With Yeezus, the world’s most polarizing pop star has gone and dropped a polarizing anti-pop record. Kanye West‘s bilious new offering is the evil twin of 808s & Heartbreaks, trading in mopey mecha-tears for seething rage and jagged confrontation. It’s a shocking set of sounds coming from a mainstream pop star, made even more shocking considering that after My Beautiful Dark Twisted Fantasy and Watch The Throne, nobody thought Yeezy had it in him to do a direct, 10-track, no-bullshit, focused attack like this.
We raved about the album in our review, scoring it a 4.5/5 and saying that it serves the important function of bringing niche sounds into the mainstream, and that “like sex, Yeezus is exciting, primal, exhausting, disgusting and, well, pretty mind-blowing.” Going through the reviews across the Web, it’s clear the critics are in love with Yeezus. But the comments and user ratings seem to suggest the LP left many fans scratching their heads.

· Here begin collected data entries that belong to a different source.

Properties predicted by machine learning (not first-principles results).

cubic LaAlO3(100) grown on trigonal SiO2(01-11), fit 2 by ML-r2SCAN+rVV10 with HSE06 band edges → valence offset (film less substrate) 1.5 eV
cubic GaAs(110) grown on tetragonal BiOF(001) by ML-r2SCAN+rVV10 with HSE06 band edges → valence offset (film less substrate) 3.6 eV
tetragonal Bi2O2Se(112) grown on cubic Li2Se(110) by ML-r2SCAN+rVV10 with HSE06 band edges → valence offset (film less substrate) 0.0 eV
tetragonal ScVO4(101) grown on hexagonal CaP(10-10) by ML-r2SCAN+rVV10 with HSE06 band edges → valence offset (film less substrate) -3.9 eV
tetragonal Ba4Sb2O(001) grown on trigonal Se(10-10) by ML-r2SCAN+rVV10 with HSE06 band edges → valence offset (film less substrate) 0.8 eV
F-43m LiZnN(110) on I-42d CuInSe2(110) by ML-r2SCAN+rVV10 with HSE06 band edges → valence offset (film less substrate) -0.3 eV
tetragonal BaAu2O4(100) grown on orthorhombic ZnSiN2(100) by ML-r2SCAN+rVV10 with HSE06 band edges → valence offset (film less substrate) -0.1 eV
TiO2(112) [I4_1/amd] grown on pyrite-type RuSe2(100) by ML-r2SCAN+rVV10 with HSE06 band edges → valence offset (film less substrate) -2.2 eV
orthorhombic CsS(011) grown on half-Heusler YPtSb(110) by ML-r2SCAN+rVV10 with HSE06 band edges → valence offset (film less substrate) -2.2 eV
cubic Cu3VS4(110) grown on cubic Ge(110) by ML-r2SCAN+rVV10 with HSE06 band edges → valence offset (film less substrate) -1.1 eV
cubic PbTe(111) grown on orthorhombic SrN6(113) by ML-r2SCAN+rVV10 with HSE06 band edges → valence offset (film less substrate) 2.6 eV
benitoite-type BaTiSi3O9(0001) grown on zircon-type HfSiO4(110) by ML-r2SCAN+rVV10 with HSE06 band edges → valence offset (film less substrate) 1.2 eV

The neutral nitrogen vacancy in SrHf21Sc3Nb6N30 (space group Pmm2) (N-rich) was studied in ML-GGA-PBEsol, where its ΔEf equals 1.2 eV.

Output of a DFT surrogate for materials that may not exist

formula, symmetry, case, functional, surface formation energy [J m⁻²]
orthorhombic Ti4VB6, "Cmmm, #65", (151) face, ML-DFT (r2SCAN), 3.27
CTeTi6 in R-3m, rhombohedral by ML-r²SCAN → formation energy per atom including spin-orbit coupling -0.43 eV per atom
Ru2Co3 in P4/nmm by ML-r²SCAN → DOS at the Fermi level 0.91 per eV per atom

Head below to see our roundup of reviews.
:: Rolling Stone also rated it a 4.5/5, saying Yeezus “is the darkest, most extreme music Kanye has ever cooked up, an extravagantly abrasive album full of grinding electro, pummeling minimalist hip-hop, drone-y wooz and industrial gear-grind. Every mad genius has to make a record like this at least once in his career.” And in a stroke of genius or cheekiness or both, the reviewer closed it out saying, “The dick sure has some balls.”

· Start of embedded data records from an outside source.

Estimates, from a fitted model

Columns: ML-estimated specific resistance [μΩ cm]; ML-estimated thermal conductivity k [W/(m K)]
Cr0.02Mo0.98: 5.7, 144
MnO0.7B1.3 (P6/mmm): 105, 14.9
SrTaSe3: 213, 3.25
ZrTaSb3: 100, 7.7
LuPtSn: 45.0, 18.8
TaSb1.94N0.06: 66, 7.3
SnRh2C: 54, 17.9
LaPt3O4: 76, 5.7
Be0.8V0.2: 24.9, 52
CH2Ni2Tm: 38.0, 21.9
Sn6Se2O: 100, 2.62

Predictions of a model fitted to DFT for real and hypothetical materials (not simulated directly):

Within ML-r2SCAN+rVV10, thallium(0001)/lanthanum scandate (001) (remark: this method failed a lab check) is found to have a work of separation of 0.58 J/m².

Within ML-r2SCAN+rVV10, barium(110)/lanthanum oxychloride (001) (remark: this method failed a lab check) is found to have a work of separation of 0.41 J/m².

tin(100)/tantalum(V) nitride (110) was studied in ML-r2SCAN+rVV10 (remark: this method failed a lab check), where its work of separation equals 0.80 J/m².

Within ML-r2SCAN+rVV10, Cu₃Au(111)/vanadium disilicide (0001) (remark: this method failed a lab check) is found to have a work of separation of 2.99 J/m².

molybdenum(110)/gallium nitride (101̄0) was studied in ML-r2SCAN+rVV10 (remark: this method failed a lab check), where its work of separation equals 2.97 J/m².

Within ML-r2SCAN+rVV10, antimony(0001)/osmium diboride (210) (remark: this method failed a lab check) is found to have a work of separation of 1.20 J/m².

Within ML-r2SCAN+rVV10, antimony(0001)/WC-terminated ditungsten carbide (110) (remark: this method failed a lab check) is found to have a work of separation of 1.78 J/m².

Within ML-r2SCAN+rVV10, gallium(010)/O-terminated PtCoO₂(011̄1) (remark: this method failed a lab check) is found to have a work of separation of 2.24 J/m².

Within ML-r2SCAN+rVV10, Hf(0001) on RhSi(001) (FeSi structure) (remark: this method failed a lab check) is found to have a work of separation of 4.15 J/m².

Within ML-r2SCAN+rVV10, sodium(110)/rutile-structured titanium dioxide (101) (remark: this method failed a lab check) is found to have a work of separation of 1.19 J/m².

Cu₃Au(111)/potassium chloride (001) was studied in ML-r2SCAN+rVV10 (remark: this method failed a lab check), where its work of separation equals 0.39 J/m².

AgMg(110)/Y-terminated yttrium diboride (112̄1) was studied in ML-r2SCAN+rVV10 (remark: this method failed a lab check), where its work of separation equals 1.72 J/m².

Within ML-r2SCAN+rVV10, calcium(001)/gallium phosphate (011̄2) (remark: this method failed a lab check) is found to have a work of separation of 2.49 J/m².

Within ML-r2SCAN+rVV10, CuAu(101)/Sr-terminated strontium zirconate (101) (remark: this method failed a lab check) is found to have a work of separation of 0.97 J/m².

titanium nitride (001)/calcium stannate (001) was studied in ML-r2SCAN+rVV10 (remark: this method failed a lab check), where its work of separation equals 2.09 J/m².

Within ML-r2SCAN+rVV10, titanium nitride (001)/lanthanum gallate (010) (remark: this method failed a lab check) is found to have a work of separation of 2.12 J/m².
monoclinic Pb(TeO3)2 (space group P21/c) / ML-HSE06 hybrid DFT / predicted band-gap energy: 3.20 eV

- BiHf₂ (Cmcm): ML-r²SCAN SOC-corrected formation energy -0.1 eV per atom
- WSc4 (Pnnm): ML-r²SCAN imaginary part of the interband dielectric function at 0.75 eV 42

Crystal	Theory	Remark	ΔE_form [eV per atom]
amorphous B59Nb21Zr20 oxide	ML-r²SCAN+rVV10	a learned potential made the glass	-2.82
melt-quenched amorphous Hf-Al-La-O (cation ratio Hf:Al:La = 60:22:18)	ML-r²SCAN+rVV10	a learned potential made the glass	-3.66
amorphous Te58Ti42 oxide	ML-r²SCAN+rVV10	a learned potential made the glass	-1.99
melt-quenched amorphous La-Hf-Ta-Si-O (cation ratio La:Hf:Ta:Si = 43:42:10:5)	ML-r²SCAN+rVV10	a learned potential made the glass	-3.67
melt-quenched amorphous silicon-selenium-sulfur (39 at.% Si, 44 at.% Se and 17 at.% S)	ML-r²SCAN+rVV10	a learned potential made the glass	-0.39
melt-quenched amorphous gallium-manganese-tungsten-hydrogen (71 at.% Ga, 10 at.% Mn, 9 at.% W and 10 at.% H, density 3.173 g/cm³)	ML-r²SCAN+rVV10	a learned potential made the glass	0.30
melt-quenched amorphous hafnium-nitrogen (82 at.% Hf and 18 at.% N)	ML-r²SCAN	a learned potential made the glass	-0.49
melt-quenched amorphous arsenic-tellurium-selenium (14 at.% As, 28 at.% Te and 58 at.% Se)	ML-r²SCAN+rVV10	a learned potential made the glass	0.06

:: Pitchfork gave the album its vaunted Best New Music title, noting that “In Kanye’s hands, being a god sounds stressful as hell[...] Many of the album’s most powerful moments have him broken down, insecure and bloody, railing against an ineptitude with the opposite sex[...] Cohesion and bold intent are at a premium on Yeezus, perhaps more than any other Kanye album. Each fluorescent strike of noise, incongruous tempo flip and warped vocal is bolted into its right place across the record’s fast 40 minutes.”
:: SPIN gave it 8/10, saying “this is decidedly not an album of radio-, jeep-, or iPod-intended rap. This is coliseum-directed, decks-oriented, one-man-against-Skrillex rap,” but still thinks Ye has more in store for us: “one can’t help feeling that parenthood will compel his muse to even more Olympian levels of bombast and grandiosity.”
:: Billboard gave it an 88/100, pointing out that “Those looking for vintage soul sounds or even full-on raps from start to finish will be thrown several curves here. It’s an album with numerous emotional layers as well. There are a few lighthearted moments, and cuts about love along with lust. But mostly, West is just plain mad — angry at naysayers, ’The Man’ censoring his art, and even at his own celeb status.”
:: Vulture called it “the least sexy album of 2013″ and argued “only West could make such a wild and abrasive mix sound like pop. He’s the most inventive record-maker going, and on Yeezus he reaches a new plateau.”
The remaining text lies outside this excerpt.